Cadavers donated to Idaho State University not received

Associated Press

POCATELLO, Idaho – Bodies that were to be donated to Idaho State University for educational purposes have not been received by the school, officials said, as several agencies investigate the funeral home that was supposed to be facilitating the donations.

Police searched Downard Funeral Home in Pocatello on Friday, two days after a state licensing inspector reported finding a decomposing body at the business, the Idaho State Journal reported.

Lance Peck, who purchased the funeral home in 2007, surrendered his licenses to operate the business on Wednesday, Idaho’s Division of Occupational and Professional Licenses said. Peck did not return several requests by the newspaper for comment about the investigation. A phone message left at the funeral home Sunday was not immediately returned.

Peck has a history of licensing violations, including failing to donate the remains of a person who died in 2012 to Idaho State University, the licensing agency said.

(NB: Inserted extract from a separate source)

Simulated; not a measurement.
{"formula": "Pb5Zr3Ti2O15", "space_group": "Cm", "property": "electronic permittivity and Born charges", "method": {"name": "HSE06 perturbation theory, with the ions held, on the structure from r²SCAN", "program": "dft", "known_error": "In our tests of HSE06 on 19 crystals without moments, the electronic permittivity was typically 2% from the measured one, and at worst 35% too low."}, "notes": ["The indices and the reflectance, at normal incidence, hold well below the gap and above the vibrations, and the polarisability is by Clausius and Mossotti's relation. A single permittivity is a mean over directions, and the single index and the reflectance follow from the mean electronic permittivity. The principal indices are listed lowest first, and the birefringence is their spread.", "Tensors have x along a and y in the plane of a and b, and a Born tensor is that of the atom at its site's listed position, with a row for each direction of the field. An element's sites are numbered in the structure's order.", "The structure's stability wasn't tested in HSE06.", "The values leave out spin–orbit coupling.", "The remaining notes are on the crystal's structure and ground state.", "In a wide-gap oxide of Ti, V, Nb, Ta, Mo or W, the gap in r²SCAN is typically 0 to 15% below the measured edge of absorption, by our tests.", "With spin–orbit coupling a gap in r²SCAN is usually too narrow, so it needn't be nearer the real one than the gap without."], "caution": "Some of these results are doubtful; see the notes after them.", "values": {"electronic_permittivity": 5.48, "refractive_index": 2.34, "principal_refractive_indices": [2.284, 2.361, 2.374], "birefringence": 0.09, "reflectance_below_the_gap": 0.161, "electronic_polarisability_Å3_per_formula_unit": 49.5, "electronic_permittivity_tensor": [[5.56, 0, 0.06], [0, 5.64, 0], [0.06, 0, 5.23]], "born_charges_e": [{"site": "Pb1", "mean": 3.47, "tensor": [[3.52, 0, -0.11], [0, 3.54, 0], [-0.28, 0, 3.34]]}, {"site": "Pb2", "mean": 3.4, "tensor": [[3.23, 0, 0.06], [0, 3.7, 0], [0.17, 0, 3.28]]}, {"site": "Pb3", "mean": 3.43, "tensor": [[3.77, 0, 0.01], [0, 3.27, 0], [-0.06, 0, 3.24]]}, {"site": "Pb4", "mean": 3.4, "tensor": [[3.25, 0, -0.12], [0, 3.4, 0], [-0.15, 0, 3.54]]}, {"site": "Pb5", "mean": 3.53, "tensor": [[3.46, 0, 0.26], [0, 3.64, 0], [0.39, 0, 3.48]]}, {"site": "Zr1", "mean": 5.92, "tensor": [[6.28, 0, 0.31], [0, 5.81, 0], [0.32, 0, 5.67]]}, {"site": "Zr2", "mean": 5.95, "tensor": [[6.32, 0, 0.23], [0, 6.09, 0], [0.08, 0, 5.44]]}, {"site": "Zr3", "mean": 5.8, "tensor": [[5.76, 0, 0.07], [0, 5.99, 0], [0.19, 0, 5.64]]}, {"site": "Ti1", "mean": 5.57, "tensor": [[5.83, 0, 0.05], [0, 6.37, 0], [-0.01, 0, 4.5]]}, {"site": "Ti2", "mean": 5.52, "tensor": [[5.68, 0, 0.14], [0, 6.03, 0], [0.2, 0, 4.85]]}, {"site": "O1", "mean": -3.03, "tensor": [[-4.66, 0, 0.42], [0, -1.95, 0], [0.33, 0, -2.48]]}, {"site": "O2", "mean": -3.12, "tensor": [[-4.64, 0, 0.48], [0, -2.17, 0], [0.45, 0, -2.54]]}, {"site": "O3", "mean": -3.01, "tensor": [[-4.65, 0, 0.3], [0, -1.93, 0], [0.27, 0, -2.43]]}, {"site": "O4", "mean": -3.08, "tensor": [[-4.5, 0, 0.51], [0, -2.12, 0], [0.51, 0, -2.64]]}, {"site": "O5", "mean": -3.11, "tensor": [[-4.61, 0, 0.31], [0, -2.11, 0], [0.34, 0, -2.6]]}, {"site": "O6", "mean": -3.05, "tensor": [[-2.44, -0.45, -0.27], [-0.46, -3.59, -0.8], [-0.27, -0.8, -3.13]]}, {"site": "O7", "mean": -3.04, "tensor": [[-2.32, 0.58, -0.35], [0.63, -3.99, 0.99], [-0.31, 0.89, -2.81]]}, {"site": "O8", "mean": -3.04, "tensor": [[-2.22, -0.78, -0.31], [-0.81, -4.06, -1.21], [-0.19, -1.03, -2.85]]}, {"site": "O9", "mean": -3.08, "tensor": [[-2.56, 0.85, -0.24], [0.76, -3.6, 1.04], [-0.24, 1.03, -3.08]]}, {"site": "O10", "mean": -3.1, "tensor": [[-2.49, -0.73, -0.29], [-0.7, -3.54, -0.92], [-0.37, -0.94, -3.28]]}]}, "measured": ["Measured on PbZr0.6Ti0.4O3 (alloy, R3m): refractive index 2.45 (film, at 800 nm, ellipsometry)."], "structure": {"cell": {"a": 17.286, "b": 5.779, "c": 7.194, "beta": 105.52}, "sites": [["Pb", "2a", 0, 0, 0], ["Pb", "2a", 0.1833, 0, 0.8013], ["Pb", "2a", 0.3999, 0, 0.6043], ["Pb", "2a", 0.5895, 0, 0.4035], ["Pb", "2a", 0.7812, 0, 0.1879], ["Zr", "2a", 0.3885, 0, 0.0543], ["Zr", "2a", 0.7892, 0, 0.6551], ["Zr", "2a", 0.9903, 0, 0.454], ["Ti", "2a", 0.1926, 0, 0.2646], ["Ti", "2a", 0.5919, 0, 0.8634], ["O", "2a", 0.0918, 0, 0.3165], ["O", "2a", 0.2809, 0, 0.1229], ["O", "2a", 0.4908, 0, 0.9157], ["O", "2a", 0.6837, 0, 0.729], ["O", "2a", 0.8813, 0, 0.5072], ["O", "4b", 0.0426, 0.2635, 0.6335], ["O", "4b", 0.1386, 0.2482, 0.021], ["O", "4b", 0.236, 0.2525, 0.4132], ["O", "4b", 0.3436, 0.2383, 0.8215], ["O", "4b", 0.4469, 0.2581, 0.2245]], "relaxed_in": "r²SCAN", "starting_structure": "a calculated one from the Materials Project"}, "ground_state": {"method": "r²SCAN", "program": "dft", "energy_above_hull_meV_per_atom": 33, "magnetic_order": "none"}, "notes_on_the_results": {"notes": ["Those differ slightly, which adds to the error of any difference between the runs, and can by itself fail a check.", "The field's k-mesh was a little too coarse. So HSE06's response is corrected by two thirds of the change that r²SCAN shows from that mesh to a converged one, since HSE06's electronic permittivity changed by about that share in our tests. Uncorrected, the mean electronic permittivity is 5.36.", "The remaining notes are on the crystal's structure and ground state.", "In a separate calculation of its elastic constants at 0 K, a strain lowered the structure's energy, so it came out mechanically unstable. These values are for it undistorted."]}, "run_times": {"this_property": ["HSE06 single point (25 atoms, 9 k-points): 31 s on 16 vCPUs (Intel Xeon).", "HSE06 DFPT permittivity and Born charges with their ground state (25 atoms, 9 k-points): 8.1 min on 16 vCPUs (AMD EPYC).", "r²SCAN DFPT permittivity and Born charges with their ground state (25 atoms, 9 k-points): 55 s on 16 vCPUs (AMD EPYC).", "r²SCAN DFPT permittivity and Born charges with their ground state (25 atoms, 36 k-points, further k-points of its own for the field's response): 5 s on one H100 GPU.", "Together these used 2.5 vCPU-hours and 5 s of an H100."]}}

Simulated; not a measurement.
{"formula": "Mn3Si", "space_group": "Fm-3m", "property": "relaxed structure and ground state", "method": {"name": "PBE", "program": "VASP 6.6.1", "in_general": "The crystal is relaxed with density functional theory in VASP, a plane-wave PAW code, using PBE, a GGA functional, with spin. DFT starts from a learned potential's guess (PET-MAD or PET-OMat) where that lies near the starting structure, and from the starting structure too where the guess goes far. A few collinear magnetic orders are tried wherever a moment survives, and the relaxation keeps the starting symmetry unless such an order lowers it. All this is at 0 K, for perfectly ordered crystals, without zero-point energy, spin–orbit coupling, a Hubbard U or long-range dispersion forces. VASP gives the energies, forces and stresses, and our own optimiser moves the atoms and the cell, with the stress corrected for the finite cutoff."}, "structure": {"cell": {"a": 5.644}, "sites": [["Mn", "4a", 0, 0, 0], ["Mn", "8c", 0.25, 0.25, 0.25], ["Si", "4b", 0.5, 0.5, 0.5]], "relaxed_in": "PBE", "starting_structure": "a measured one from the Crystallography Open Database", "before_relaxation": {"space_group": "Fm-3m", "cell": {"a": 5.722}, "sites": [["Mn", "4a", 0, 0, 0], ["Mn", "8c", 0.25, 0.25, 0.25], ["Si", "4b", 0.5, 0.5, 0.5]]}}, "values": {"volume_Å3_per_atom": 11.24, "density_g_per_cm3": 7.13, "formation_energy_eV_per_atom": -0.306, "band_gap_eV": 0.0, "magnetic_order": "ferrimagnetic", "net_spin_moment_μB_per_formula_unit": 1.01, "largest_atomic_spin_moment_μB": 2.43}, "measured": ["Measured at an unlisted temperature: a = 5.722 Å (Acta Chemica Scandinavica, 1960; COD 9015794). The relaxed volume is 4.0% smaller."], "notes_on_the_results": {"notes": ["Relaxed Mn₃Si: space group Fm-3m, 4 atoms in the primitive cell, 11.24 Å³ per atom, 7.13 g/cm³", "Neighbours: Mn1 has 8 Mn at 2.44 Å and 6 Si at 2.82 Å. Mn2 has 4 Si at 2.44 Å and 10 Mn (4 at 2.44 and 6 at 2.82 Å). Si has 14 Mn (8 at 2.44 and 6 at 2.82 Å). The shortest Si–Si distance is 3.99 Å.", "Formation energy: −0.306 eV per atom, from α-Mn (space group I-43m, taken as ferrimagnetic, unlike the real metal) and Si (space group Fd-3m).", "Magnetism: undecided, since the lowest states are too close to rank with confidence. One has opposed spins and no net moment, and the results here are for another, which is ferrimagnetic, with a net moment of 1.01 μB per formula unit (μ₀M = 0.263 T). Spins are opposed in all of the Mn1–Mn2 pairs at 2.44 Å and in none of the Mn2–Mn2 pairs at 2.82 Å. The moments within atomic spheres, whose radii are about 0.4 of each atom's shortest bond and so grow with it, are Mn1 2.43, Mn2 −0.75, Si 0.04 μB.", "This is the lowest state found from 14 collinear starts. On the structure relaxed from parallel spins, rougher runs with fewer k-points give the states these energies in meV per Mn, by the share of Mn1–Mn1 pairs that are opposed: parallel on Mn1 with Mn2 opposed, 0; half at 3.99 Å and 2/3 at 5.64 Å, +3.2; half at 3.99 Å and all at 5.64 Å, +4.6; 2/3 at 3.99 Å and none at 5.64 Å, +13.8. With each relaxed and with the full k-points, the best other state whose large spins aren't parallel lies 0.1 meV per Mn higher. The list leaves out the state without moments, which lies at +161.", "Band gap (PBE): none, so it is a metal. The density of states at the Fermi level, averaged over about 0.1 eV, is 0.68 per eV per atom. Its spin polarisation is 93%, in favour of the majority spin. It isn't a half-metal: the minority spin has a gap of 0.44 eV, but the Fermi level lies 0.09 eV below it."]}, "run_times": {"this_calculation": ["VASP, PBE single point, 16 runs: from 10 s (4 atoms, 8×8×8 k-mesh, light settings) to 17 min (8 atoms, 256 k-points, spin-polarised, light settings) on 16 vCPUs, summing to 48 min.", "VASP, PBE single point, 2 runs (16 atoms, spin-polarised): 4.8 min (128 k-points, light settings) and 18 min (864 k-points) on 32 vCPUs (AMD EPYC).", "The learned potential PET-OMat, finite-difference Hessian to precondition DFT's relaxation, 5 runs: from 10 s (4 atoms) to 12 s (16 atoms) on 4 vCPUs (AMD EPYC), summing to 55 s.", "VASP, PBE relaxation, 4 runs (spin-polarised): from 42 s (4 atoms, 13×13×13 k-mesh, 2 steps) to 3.0 min (8 atoms, 256 k-points, 3 steps) on 16 vCPUs (AMD EPYC), summing to 6.5 min.", "VASP, PBE relaxation (16 atoms, 108 k-points, spin-polarised, 3 steps): 9.8 min on 32 vCPUs (AMD EPYC).", "VASP, PBE single point with band energies (4 atoms, 3,456 k-points, bands at 119 k-points, spin-polarised): 47 s on 16 vCPUs (Intel Xeon).", "Together these used 32 vCPU-hours."]}}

Police reported finding several unrefrigerated bodies and several fetuses in their search of the funeral home on Friday, but declined to say how many.

The Ada County Coroner’s Office brought its mass casualty refrigeration trailer to Pocatello to store some of the remains while those that could be identified were transferred to other funeral homes, who would notify families, police said.

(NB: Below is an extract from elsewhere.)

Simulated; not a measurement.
{"formula": "Ga8SbAs7", "space_group": "F-43m", "property": "point defect", "of": {"defect": "As vacancy", "site": ["As", "24g", 0.0001, 0.25, 0.25]}, "method": {"name": "HSE06 supercell at one k-point, with the atoms relaxed from where r²SCAN left them after a search in PBEsol, and corrected for its size, with r²SCAN's changes of energy in a larger supercell of 128 atoms", "program": "VASP 6.6.1, with our DFT code for the band gap and the permittivities, and pydefect 0.10.1 for the correction", "known_error": "Seven anion vacancies' levels were 0.5 eV from measured ones on average; those tests had no larger supercell and no relaxation in the hybrid."}, "notes": ["An element's sites are numbered in the order in which the structure lists them.", "A shallow level's depth isn't the hybrid's own, since the model takes its mass and permittivity from the study in r²SCAN.", "The remaining notes are on the crystal's structure and ground state.", "With spin–orbit coupling a gap in r²SCAN is usually too narrow, so it needn't be nearer the real one than the gap without."], "caution": "Some of these results are doubtful; see the notes after them.", "structure": {"cell": {"a": 11.455}, "sites": [["Ga", "16e", 0.1295, 0.1295, 0.1295], ["Ga", "16e", 0.6247, 0.6247, 0.6247], ["Sb", "4a", 0, 0, 0], ["As", "4b", 0.5, 0.5, 0.5], ["As", "24g", 0.0001, 0.25, 0.25]], "relaxed_in": "r²SCAN", "starting_structure": "an ordered model of a disordered alloy, made by putting other elements into a structure from the Materials Project or the Crystallography Open Database and relaxing it with the learned potential PET-OMat"}, "values": {"host_band_gap_eV": 0.91, "stable_charges": [1, 0], "further_charges_may_be_stable": true, "transition_levels": [{"charges": "+1/0", "above_valence_band_eV": 0.91, "below_conduction_band_eV": 0.0, "kind": "shallow donor"}]}, "ground_state": {"method": "r²SCAN", "program": "our DFT code", "energy_above_hull_meV_per_atom": 18, "magnetic_order": "none"}, "notes_on_the_results": {"notes": ["Charges from +3 to +1 were calculated, in a supercell of 64 atoms whose images lie 11.5 Å apart. There, at one mean-value k-point, away from Γ, VASP relaxed twelve defect structures with PBEsol, and then, with r²SCAN, the best at each charge that the defect held. A relaxation stops, often at its first step in the second functional, once it is predicted to gain under 4 meV more in the first or 8 meV in the second, and that gain is counted. One that runs out of steps may have up to 50 meV left. The size correction (after Kumagai and Oba) uses a static permittivity of 13.2, from our DFT code's perturbation theory with r²SCAN. That functional gives this crystal a direct gap of only 0.55 eV, so the permittivity is a rough one, from a coarse k-mesh that avoids the points of high symmetry. Each of two sites of As had its own search through the charges. The numbers here are for the site As2, on which the defect costs least in r²SCAN, to within 0.1 eV, in mid-gap.", "VASP then relaxed the perfect cell and one of the defect's structures in HSE06, on the same lattice. The perfect cell's atoms hardly moved. The valence-band top is the perfect cell's highest level, moved by r²SCAN's step from its k-point to the true top, and the gap of 0.9 eV is HSE06's by our DFT code. These values leave out spin–orbit coupling, which narrows the ground state's gap by 0.14 eV.", "With r²SCAN, VASP also relaxed the states that are stable or nearly so in a larger supercell, of 128 atoms whose images lie 16.2 Å apart, and corrected them likewise. That changed their energies by +0.09 eV at +1. HSE06 wasn't run in that cell, and its energies at those charges are given the same changes.", "As the Fermi level rises through the gap, the defect's charge seems to go from +1 to 0. (+1/0) is shallow: no supercell had that charge, and a hydrogen-like model with a calculated band mass of 0.07 free-electron masses binds it by under 0.01 eV. No negative state was found to be stable in the gap.", "Counting from the valence-band top, the study from r²SCAN's energies, in the same gap, has (+1/0) shallow, under 0.01 eV from the conduction-band bottom by a hydrogen-like model.", "At a charge of +1, its 4 nearest Ga (at first 2.45 to 2.48 Å away) move by up to 0.6 Å outwards and 0.4 Å inwards.", "The defect's own relaxation in HSE06 gained 0.01 eV at +1.", "No run was made at a charge of 0, so a deeper state there isn't ruled out. No run was made at a negative charge, since the search stops where PBEsol shows no level of the defect's own for more electrons, so such a state isn't ruled out.", "The levels on the other site are only for information, and are from r²SCAN's energies in the first supercell, counted from HSE06's valence-band top. On As1 it costs 0.67 eV more in mid-gap, and has (+1/0) not settled. So a lower state on another site may have been missed.", "The study in r²SCAN has these doubts, which the hybrid hasn't tested. A separate search, for the crystal's doping limits, found this defect lower in the first supercell, with a formation energy at the valence-band top of 2.82 eV at a charge of −1 and 3.91 eV at −2, though perhaps on another site. So a stable charge or a level may be missing or wrong here.", "The remaining notes are on the crystal's structure and ground state.", "Without spin–orbit coupling, a narrow gap in r²SCAN of a compound of Sb, Te, Hg or Tl can be too wide as well as too narrow."]}, "run_times": {"this_property": ["Our DFT code, r²SCAN single point (16 atoms, 3×3×3 k-mesh): 9 s on 4 vCPUs (Intel Xeon Platinum 8488C).", "Our DFT code, HSE06 single point (16 atoms, 4×4×4 k-mesh): 40 s on 16 vCPUs (AMD EPYC).", "Our DFT code, r²SCAN single point with band energies (16 atoms, 4×4×4 k-mesh, bands at 4 k-points): 15 s on 4 vCPUs (Intel Xeon 6975P-C).", "Our DFT code, r²SCAN DFPT permittivity and Born charges with their ground state (16 atoms, 3×3×3 k-mesh): 7.4 min on 4 vCPUs (Intel Xeon Platinum 8175M).", "Our DFT code, r²SCAN DFPT Γ-point phonons with their ground state (16 atoms, 3×3×3 k-mesh): 15 min on 16 vCPUs (AMD EPYC).", "pydefect, finite-size charge corrections, 16 runs: 2 to 4 s each on 4 vCPUs (AMD EPYC), summing to 47 s.", "Its runs, timed or not, include those on the perfect crystal, and the semilocal search for the defect's structures."]}}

“We know there are a lot of unanswered questions about the case,” Pocatello Police Chief Roger Schei stated in a statement. “Our department has those same questions.”

Idaho State University had received anatomical donations through Downard Funeral Home dating back to 1996 and received an average of eight donations each year, ISU spokesperson Stuart Summers said. Cadavers can be kept for up to four years before being returned to the funeral home, according to the university’s anatomical donation program.

However from 2008 to 2020, ISU received nine total donations despite an exclusive agreement with Downard to handle the donations. There were two three-year periods in which ISU did not receive any anatomical donations, Summers said.

ISU entered into a relationship with the University of Utah to obtain anatomical body donations, Summers said, before setting up a donation agreement with another funeral home.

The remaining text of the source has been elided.